Darryl Walker is scheduled to present FAR PART 31 Cost Principles to our clients on September 26, 2006 at Beason & Nalley.

Don Nalley presented Buying and Selling Your Business at the Business Expo 2006 held at the VBC.

Beason & Nalley participated in the SMDC (Space Missile & Defense Conference) exhibition held at the VBC in Huntsville on August 15, 16 and 17.

Beason & Nalley will host the Deltek GCS Premier® Time Collection class on September 6 and 7. Payroll and HR Processing classes will be held in October.

Stephanie Kingsford attended the 2006 Unending Changes, Some Good, Some Bad, Seminar presented in Birmingham by AmSouth Bank.
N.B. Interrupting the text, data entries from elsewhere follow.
Relaxed crystal structures

Ti2GeSi (P21/m), relaxed in PBEsol:
{"group": "P2_1/m", "cell": {"a": 5.013, "b": 3.662, "c": 6.56, "beta": 90.21}, "sites": [["Ti", "2e", 0.127, 0.25, 0.1682], ["Ti", "2e", 0.363, 0.25, 0.6864], ["Ge", "2e", 0.8372, 0.25, 0.5503], ["Si", "2e", 0.644, 0.25, 0.043]]}

Relaxed structures: SiC

In strained SiC, one C atom in 16 (next to 4 C) was replaced by H, N or Ga. All runs used one cell of 32 atoms, in which the atoms and the lattice normal to the strained plane relaxed.

SiC (Pmm2), under +2.4% of biaxial strain in the (010) plane, relaxed in PBE (VASP):
{"group": "Pmm2", "cell": {"a": 2.97, "b": 6.683, "c": 4.484}, "sites": [["C", "1a", 0, 0, 0.4594], ["C", "1c", 0.5, 0, 0.2553], ["C", "2h", 0.5, 0.1866, 0.0316], ["Si", "1b", 0, 0.5, 0.5462], ["Si", "1d", 0.5, 0.5, 0.1287], ["Si", "2g", 0, 0.1969, 0.7736]]}

H substituting for C (next to 4 C) in SiC (Pmm2), under +2.4% of biaxial strain in the (010) plane, 1 in 16, relaxed in PBE (VASP):
{"group": "Fmm2", "cell": {"a": 11.879, "b": 13.308, "c": 8.969}, "sites": [["C", "4a", 0, 0, 0.9953], ["C", "8c", 0, 0.0948, 0.1133], ["C", "8c", 0, 0.1114, 0.6205], ["C", "8d", 0.1164, 0, 0.8952], ["C", "8d", 0.165, 0, 0.3718], ["C", "8d", 0.2402, 0, 0.988], ["C", "16e", 0.2495, 0.0945, 0.1025], ["H", "4a", 0, 0, 0.569], ["Si", "8b", 0.25, 0.25, 0.0718], ["Si", "8c", 0, 0.2489, 0.0438], ["Si", "16e", 0.1267, 0.0998, 0.7365], ["Si", "16e", 0.1289, 0.0995, 0.238], ["Si", "16e", 0.1403, 0.2493, 0.8548]]}

N substituting for C (next to 4 C) in SiC (Pmm2), under +2.4% of biaxial strain in the (010) plane, 1 in 16, relaxed in PBE (VASP):
{"group": "Fmm2", "cell": {"a": 11.879, "b": 13.43, "c": 8.969}, "sites": [["C", "4a", 0, 0, 0.9981], ["C", "8c", 0, 0.0898, 0.1129], ["C", "8c", 0, 0.0899, 0.6121], ["C", "8d", 0.1231, 0, 0.8966], ["C", "8d", 0.1486, 0, 0.3863], ["C", "8d", 0.2445, 0, 0.9942], ["C", "16e", 0.25, 0.0953, 0.1063], ["N", "4a", 0, 0, 0.512], ["Si", "8b", 0.25, 0.25, 0.0515], ["Si", "8c", 0, 0.2494, 0.5731], ["Si", "16e", 0.1147, 0.2495, 0.8516], ["Si", "16e", 0.1263, 0.0983, 0.7385], ["Si", "16e", 0.1269, 0.0999, 0.2377]]}

Ga substituting for C (next to 4 C) in SiC (Pmm2), under +2.4% of biaxial strain in the (010) plane, 1 in 16, relaxed in PBE (VASP):
{"group": "Fmm2", "cell": {"a": 11.879, "b": 13.375, "c": 8.969}, "sites": [["C", "4a", 0, 0, 0.9964], ["C", "8c", 0, 0.0959, 0.113], ["C", "8c", 0, 0.1271, 0.6313], ["C", "8d", 0.1186, 0, 0.8953], ["C", "8d", 0.148, 0, 0.3823], ["C", "8d", 0.2436, 0, 0.9902], ["C", "16e", 0.2491, 0.0932, 0.6038], ["Ga", "4a", 0, 0, 0.4931], ["Si", "8b", 0.25, 0.25, 0.075], ["Si", "8c", 0, 0.2413, 0.0406], ["Si", "16e", 0.1281, 0.1021, 0.7411], ["Si", "16e", 0.1304, 0.0988, 0.2361], ["Si", "16e", 0.1431, 0.2486, 0.3579]]}
Relaxed structures: SiO2

Films of SiO2 with (001) faces were cut to different thicknesses. Each has the bulk's composition, and bare surfaces. The in-plane lattice was held at the bulk's, and all atoms relaxed.

The (001) surface of SiO2 (P41212), 10.6 Å film, relaxed in PBEsol:
18
Lattice="5.0319 0 0 0 5.0319 0 0 0 22.8373" pbc="T T F"
O 1.745 3.888 6.61
Si 3.011 3.512 7.361
O 3.591 2.026 7.586
O 3.931 4.502 8.245
Si 3.999 1.003 8.777
O 0.473 1.276 9.291
O 2.991 1.186 10.039
Si 1.479 1.47 10.541
O 1.402 3.004 11.062
O 1.114 0.488 11.775
Si 1.037 3.986 12.297
O 4.557 3.702 12.799
O 2.043 3.792 13.546
Si 3.549 3.519 14.061
O 3.617 1.986 14.592
O 3.957 4.542 15.251
Si 4.537 0.996 15.476
O 0.771 1.372 16.227

The (001) surface of SiO2 (P41212), 15.8 Å film, relaxed in PBEsol:
27
Lattice="5.0319 0 0 0 5.0319 0 0 0 28.1177" pbc="T T F"
O 1.758 3.895 6.627
Si 3.033 3.546 7.377
O 3.659 2.075 7.584
O 3.918 4.551 8.279
Si 4.033 1.055 8.789
O 0.516 1.273 9.305
O 3.035 1.304 10.047
Si 1.512 1.524 10.552
O 1.357 3.056 11.06
O 1.209 0.538 11.8
Si 1.043 4.041 12.306
O 4.549 3.842 12.81
O 2.033 3.754 13.554
Si 3.559 3.559 14.059
O 3.754 2.033 14.563
O 3.842 4.549 15.308
Si 4.041 1.043 15.812
O 0.538 1.209 16.318
O 3.056 1.357 17.058
Si 1.524 1.512 17.566
O 1.304 3.035 18.07
O 1.273 0.516 18.813
Si 1.055 4.033 19.328
O 4.551 3.918 19.839
O 2.075 3.659 20.533
Si 3.546 3.033 20.741
O 3.895 1.758 21.491

The (001) surface of SiO2 (P41212), 21.1 Å film, relaxed in PBEsol:
36
Lattice="5.0319 0 0 0 5.0319 0 0 0 33.3981" pbc="T T F"
O 1.787 3.904 6.622
Si 3.058 3.536 7.37
O 3.654 2.055 7.587
O 3.968 4.531 8.259
Si 4.05 1.034 8.784
O 0.527 1.289 9.299
O 3.046 1.239 10.044
Si 1.53 1.5 10.548
O 1.427 3.032 11.07
O 1.187 0.515 11.786
Si 1.076 4.017 12.306
O 4.591 3.758 12.808
O 2.075 3.789 13.559
Si 3.592 3.533 14.062
O 3.71 2.005 14.585
O 3.935 4.521 15.297
Si 4.053 1.017 15.82
O 0.538 1.27 16.325
O 3.054 1.245 17.073
Si 1.537 1.499 17.578
O 1.419 3.026 18.101
O 1.194 0.511 18.813
Si 1.076 4.015 19.336
O 4.591 3.759 19.84
O 2.075 3.79 20.59
Si 3.592 3.531 21.092
O 3.703 2.001 21.612
O 3.943 4.516 22.328
Si 4.046 1.016 22.85
O 0.53 1.277 23.354
O 3.043 1.227 24.099
Si 1.534 1.482 24.615
O 1.452 3.017 25.139
O 1.138 0.461 25.811
Si 0.542 4.012 26.028
O 4.303 3.644 26.776

Relaxed structures: Sr2Ni2As2N

A uniaxial stress strained Sr2Ni2As2N along [001]. Positive strain is tensile. Indices refer to the conventional cell of the ordered crystal (C2/m). The atoms and the rest of the lattice relaxed, so that the only stress is the imposed one.

Sr2Ni2As2N (C2/m), relaxed in PBEsol:
{"group": "C2/m", "cell": {"a": 11.476, "b": 3.958, "c": 6.992, "beta": 126.47}, "sites": [["As", "4i", 0.1856, 0, 0.7492], ["N", "2a", 0, 0, 0], ["Ni", "4i", 0.1806, 0, 0.0836], ["Sr", "4i", 0.0541, 0.5, 0.2936]]}

Sr2Ni2As2N (C2/m), -1% uniaxial strain along [001], relaxed in r2SCAN:
{"group": "C2/m", "cell": {"a": 11.58, "b": 3.975, "c": 6.98, "beta": 125.19}, "sites": [["As", "4i", 0.1912, 0, 0.7534], ["N", "2a", 0, 0, 0], ["Ni", "4i", 0.1781, 0, 0.0805], ["Sr", "4i", 0.052, 0.5, 0.2941]]}

Sr2Ni2As2N (C2/m), -1% uniaxial strain along [001], relaxed in PBEsol:
{"group": "C2/m", "cell": {"a": 11.461, "b": 3.964, "c": 6.923, "beta": 126.11}, "sites": [["As", "4i", 0.1865, 0, 0.7489], ["N", "2a", 0, 0, 0], ["Ni", "4i", 0.1806, 0, 0.0845], ["Sr", "4i", 0.0535, 0.5, 0.294]]}

Sr2Ni2As2N (C2/m), +1% uniaxial strain along [001], relaxed in r2SCAN:
{"group": "C2/m", "cell": {"a": 11.601, "b": 3.963, "c": 7.121, "beta": 125.79}, "sites": [["As", "4i", 0.1897, 0, 0.7542], ["N", "2a", 0, 0, 0], ["Ni", "4i", 0.1782, 0, 0.0788], ["Sr", "4i", 0.0528, 0.5, 0.2929]]}

Sr2Ni2As2N (C2/m), +1% uniaxial strain along [001], relaxed in PBEsol:
{"group": "C2/m", "cell": {"a": 11.491, "b": 3.952, "c": 7.063, "beta": 126.83}, "sites": [["As", "4i", 0.1847, 0, 0.7496], ["N", "2a", 0, 0, 0], ["Ni", "4i", 0.1807, 0, 0.0828], ["Sr", "4i", 0.0546, 0.5, 0.2931]]}

Sr2Ni2As2N (C2/m), +2% uniaxial strain along [001], relaxed in r2SCAN:
{"group": "C2/m", "cell": {"a": 11.614, "b": 3.958, "c": 7.192, "beta": 126.07}, "sites": [["As", "4i", 0.189, 0, 0.7548], ["N", "2a", 0, 0, 0], ["Ni", "4i", 0.1783, 0, 0.0782], ["Sr", "4i", 0.0531, 0.5, 0.2921]]}

Sr2Ni2As2N (C2/m), +2% uniaxial strain along [001], relaxed in PBEsol:
{"group": "C2/m", "cell": {"a": 11.507, "b": 3.946, "c": 7.133, "beta": 127.17}, "sites": [["As", "4i", 0.1838, 0, 0.7499], ["N", "2a", 0, 0, 0], ["Ni", "4i", 0.1808, 0, 0.0821], ["Sr", "4i", 0.0551, 0.5, 0.2924]]}

Sr2Ni2As2N (C2/m), +2% uniaxial strain along [001], other dimensions held, relaxed in r2SCAN:
{"group": "C2/m", "cell": {"a": 11.671, "b": 3.969, "c": 7.192, "beta": 126.04}, "sites": [["As", "4i", 0.19, 0, 0.7564], ["N", "2a", 0, 0, 0], ["Ni", "4i", 0.1775, 0, 0.0782], ["Sr", "4i", 0.0527, 0.5, 0.292]]}

Sr2Ni2As2N (C2/m), +2% uniaxial strain along [001], other dimensions held, relaxed in PBEsol:
{"group": "C2/m", "cell": {"a": 11.557, "b": 3.958, "c": 7.133, "beta": 127.02}, "sites": [["As", "4i", 0.1851, 0, 0.7518], ["N", "2a", 0, 0, 0], ["Ni", "4i", 0.18, 0, 0.0821], ["Sr", "4i", 0.0545, 0.5, 0.2923]]}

Don Nalley, Cindy Hill, Matthew Capone and Stephanie Kingsford attended the Barebones Tax Update sponsored by The Alabama Society of CPAs at the Huntsville Marriott.

Thanks to Denise Miles and Matt Capone for participating in the MDA fundraiser, they were both “arrested” for the cause, and together raised nearly $2000 in “bail money”.

Welcome to Casi Edwards who is joining the Audit Department as a Consultant.

Sympathies are extended to Mike Woeber and his family in the loss of his Mother, Claudia Woeber.